--- About this task ---
According to the passage on Olney Family Vineyard, what kind of orchard used to be on the property?

Olney Family Vineyard was founded by husband and wife David and Shirley Olney with their first vintage dating from 2008, produced at what was Lewis Cellars at the time. The Olney’s moved here in late 1995 after living in Jamieson Canyon for several years (also southern part of Napa Valley but more to the east). Their property is only about a 10-minute drive from downtown Napa and is located on the western edge of the Oak Knoll District and on the outskirts of the city of Napa. Neighbors include both growers and small wineries. Their commute to the winery is a very short one as their house is located above their cave winery. Both David and Shirley grew up around farming; David in the small town of Pacheco (near Concord) where his father kept cattle and Shirley grew up in a farming family in King City.
This property had not been planted to vines prior; it used to be a plum orchard and by the time the Olney’s purchased the property it was grassland and used to board horses. The property is forty acres of which twenty-six acres of vines are planted, all to Cabernet Sauvignon. For many years the vineyard was planted to 2 acres of Chardonnay, but these vines have since been removed. The Chardonnay was derived from the Wente Clone and the Cabernet Sauvignon is a fairly unique clone in the valley, the Wiemer Clone. They purchased this from the Hermann J. Wiemer Vineyard & nursery in the Finger Lakes District in upstate New York.

--- Listed records ---

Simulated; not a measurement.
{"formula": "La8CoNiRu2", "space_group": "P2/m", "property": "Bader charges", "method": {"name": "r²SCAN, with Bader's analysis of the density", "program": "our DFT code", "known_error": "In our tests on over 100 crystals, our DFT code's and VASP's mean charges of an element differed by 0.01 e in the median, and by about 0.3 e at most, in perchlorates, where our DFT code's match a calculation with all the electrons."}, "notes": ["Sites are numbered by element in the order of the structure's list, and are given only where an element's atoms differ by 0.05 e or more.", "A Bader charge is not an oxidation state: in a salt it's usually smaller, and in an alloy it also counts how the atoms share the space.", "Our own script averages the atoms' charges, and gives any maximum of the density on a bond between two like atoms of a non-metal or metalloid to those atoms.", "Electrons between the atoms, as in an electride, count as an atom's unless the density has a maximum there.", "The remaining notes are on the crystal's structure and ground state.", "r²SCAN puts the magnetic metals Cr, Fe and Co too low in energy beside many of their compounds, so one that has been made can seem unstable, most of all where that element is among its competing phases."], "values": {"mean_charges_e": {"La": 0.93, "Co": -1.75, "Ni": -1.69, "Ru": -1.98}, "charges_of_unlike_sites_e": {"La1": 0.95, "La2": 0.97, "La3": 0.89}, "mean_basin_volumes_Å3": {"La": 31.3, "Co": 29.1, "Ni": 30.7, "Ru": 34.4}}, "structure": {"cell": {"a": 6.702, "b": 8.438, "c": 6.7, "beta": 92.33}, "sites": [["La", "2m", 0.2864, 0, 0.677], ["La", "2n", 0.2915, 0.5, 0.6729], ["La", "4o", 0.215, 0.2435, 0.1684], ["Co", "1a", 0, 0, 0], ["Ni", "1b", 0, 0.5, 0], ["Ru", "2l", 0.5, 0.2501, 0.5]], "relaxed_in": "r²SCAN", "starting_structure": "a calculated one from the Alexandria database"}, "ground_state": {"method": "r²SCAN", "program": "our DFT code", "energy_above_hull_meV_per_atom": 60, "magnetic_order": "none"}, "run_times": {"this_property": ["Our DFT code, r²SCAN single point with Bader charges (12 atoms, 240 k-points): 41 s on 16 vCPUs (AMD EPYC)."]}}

...

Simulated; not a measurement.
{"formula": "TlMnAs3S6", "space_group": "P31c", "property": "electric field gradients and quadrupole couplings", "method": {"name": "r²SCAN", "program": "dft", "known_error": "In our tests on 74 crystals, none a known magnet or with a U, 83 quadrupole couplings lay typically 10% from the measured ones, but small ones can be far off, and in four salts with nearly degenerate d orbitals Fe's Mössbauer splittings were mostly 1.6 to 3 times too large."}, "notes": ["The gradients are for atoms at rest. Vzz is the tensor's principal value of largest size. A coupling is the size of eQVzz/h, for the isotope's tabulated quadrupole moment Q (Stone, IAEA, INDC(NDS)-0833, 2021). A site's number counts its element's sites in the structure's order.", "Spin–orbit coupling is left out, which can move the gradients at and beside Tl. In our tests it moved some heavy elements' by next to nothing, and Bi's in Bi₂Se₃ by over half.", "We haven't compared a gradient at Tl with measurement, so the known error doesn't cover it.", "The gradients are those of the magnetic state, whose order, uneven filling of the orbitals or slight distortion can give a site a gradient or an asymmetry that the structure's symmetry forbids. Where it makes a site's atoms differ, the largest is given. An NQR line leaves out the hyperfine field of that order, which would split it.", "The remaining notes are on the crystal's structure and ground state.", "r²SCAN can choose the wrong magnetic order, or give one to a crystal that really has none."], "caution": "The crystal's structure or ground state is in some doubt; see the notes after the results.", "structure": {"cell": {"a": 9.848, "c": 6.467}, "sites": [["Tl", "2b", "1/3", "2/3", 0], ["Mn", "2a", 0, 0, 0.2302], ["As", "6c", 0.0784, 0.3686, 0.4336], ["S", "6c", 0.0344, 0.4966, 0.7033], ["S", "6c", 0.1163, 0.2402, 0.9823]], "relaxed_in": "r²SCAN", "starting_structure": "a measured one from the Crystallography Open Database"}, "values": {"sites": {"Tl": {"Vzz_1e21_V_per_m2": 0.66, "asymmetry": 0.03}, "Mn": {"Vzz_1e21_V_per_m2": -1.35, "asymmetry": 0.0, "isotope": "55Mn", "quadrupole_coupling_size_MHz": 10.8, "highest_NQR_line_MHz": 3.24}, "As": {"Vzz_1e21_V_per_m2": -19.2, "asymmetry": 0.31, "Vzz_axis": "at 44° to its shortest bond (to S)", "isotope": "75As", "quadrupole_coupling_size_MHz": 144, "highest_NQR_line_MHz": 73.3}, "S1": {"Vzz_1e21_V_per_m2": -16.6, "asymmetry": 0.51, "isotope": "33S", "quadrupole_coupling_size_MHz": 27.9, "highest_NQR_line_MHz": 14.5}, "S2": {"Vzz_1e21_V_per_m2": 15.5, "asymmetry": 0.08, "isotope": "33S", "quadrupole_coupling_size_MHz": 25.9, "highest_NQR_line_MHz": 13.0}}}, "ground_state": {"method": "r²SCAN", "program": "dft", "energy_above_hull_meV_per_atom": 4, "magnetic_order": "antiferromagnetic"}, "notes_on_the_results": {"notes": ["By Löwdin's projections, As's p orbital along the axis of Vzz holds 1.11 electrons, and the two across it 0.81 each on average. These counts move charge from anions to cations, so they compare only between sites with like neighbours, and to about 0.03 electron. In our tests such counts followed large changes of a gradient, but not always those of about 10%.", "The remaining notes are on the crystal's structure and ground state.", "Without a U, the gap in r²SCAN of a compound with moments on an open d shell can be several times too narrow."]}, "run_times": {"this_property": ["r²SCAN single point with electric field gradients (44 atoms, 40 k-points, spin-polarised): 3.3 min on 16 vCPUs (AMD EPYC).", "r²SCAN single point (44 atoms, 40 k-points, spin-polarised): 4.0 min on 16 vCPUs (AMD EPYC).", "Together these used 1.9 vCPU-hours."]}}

--

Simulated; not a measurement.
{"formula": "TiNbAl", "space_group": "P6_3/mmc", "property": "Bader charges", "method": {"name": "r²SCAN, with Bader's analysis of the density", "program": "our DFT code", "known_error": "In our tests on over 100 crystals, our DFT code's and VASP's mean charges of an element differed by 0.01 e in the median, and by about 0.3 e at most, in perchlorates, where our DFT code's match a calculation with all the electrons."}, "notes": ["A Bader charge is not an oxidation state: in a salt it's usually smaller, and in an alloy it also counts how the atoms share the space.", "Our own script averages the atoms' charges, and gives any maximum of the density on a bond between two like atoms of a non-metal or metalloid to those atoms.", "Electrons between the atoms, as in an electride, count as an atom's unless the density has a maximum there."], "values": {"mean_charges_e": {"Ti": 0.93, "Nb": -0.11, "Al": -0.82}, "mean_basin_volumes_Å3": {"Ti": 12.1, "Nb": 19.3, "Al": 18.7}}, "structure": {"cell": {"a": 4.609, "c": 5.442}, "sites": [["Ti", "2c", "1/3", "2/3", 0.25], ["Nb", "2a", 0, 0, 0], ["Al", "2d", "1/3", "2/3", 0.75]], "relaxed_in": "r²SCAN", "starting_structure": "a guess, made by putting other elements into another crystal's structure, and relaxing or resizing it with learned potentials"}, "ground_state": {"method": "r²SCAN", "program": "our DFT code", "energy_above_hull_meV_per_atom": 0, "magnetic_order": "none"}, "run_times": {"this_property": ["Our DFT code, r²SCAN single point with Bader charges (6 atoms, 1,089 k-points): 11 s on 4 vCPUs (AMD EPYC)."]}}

--- Completed exercise ---
A plum orchard.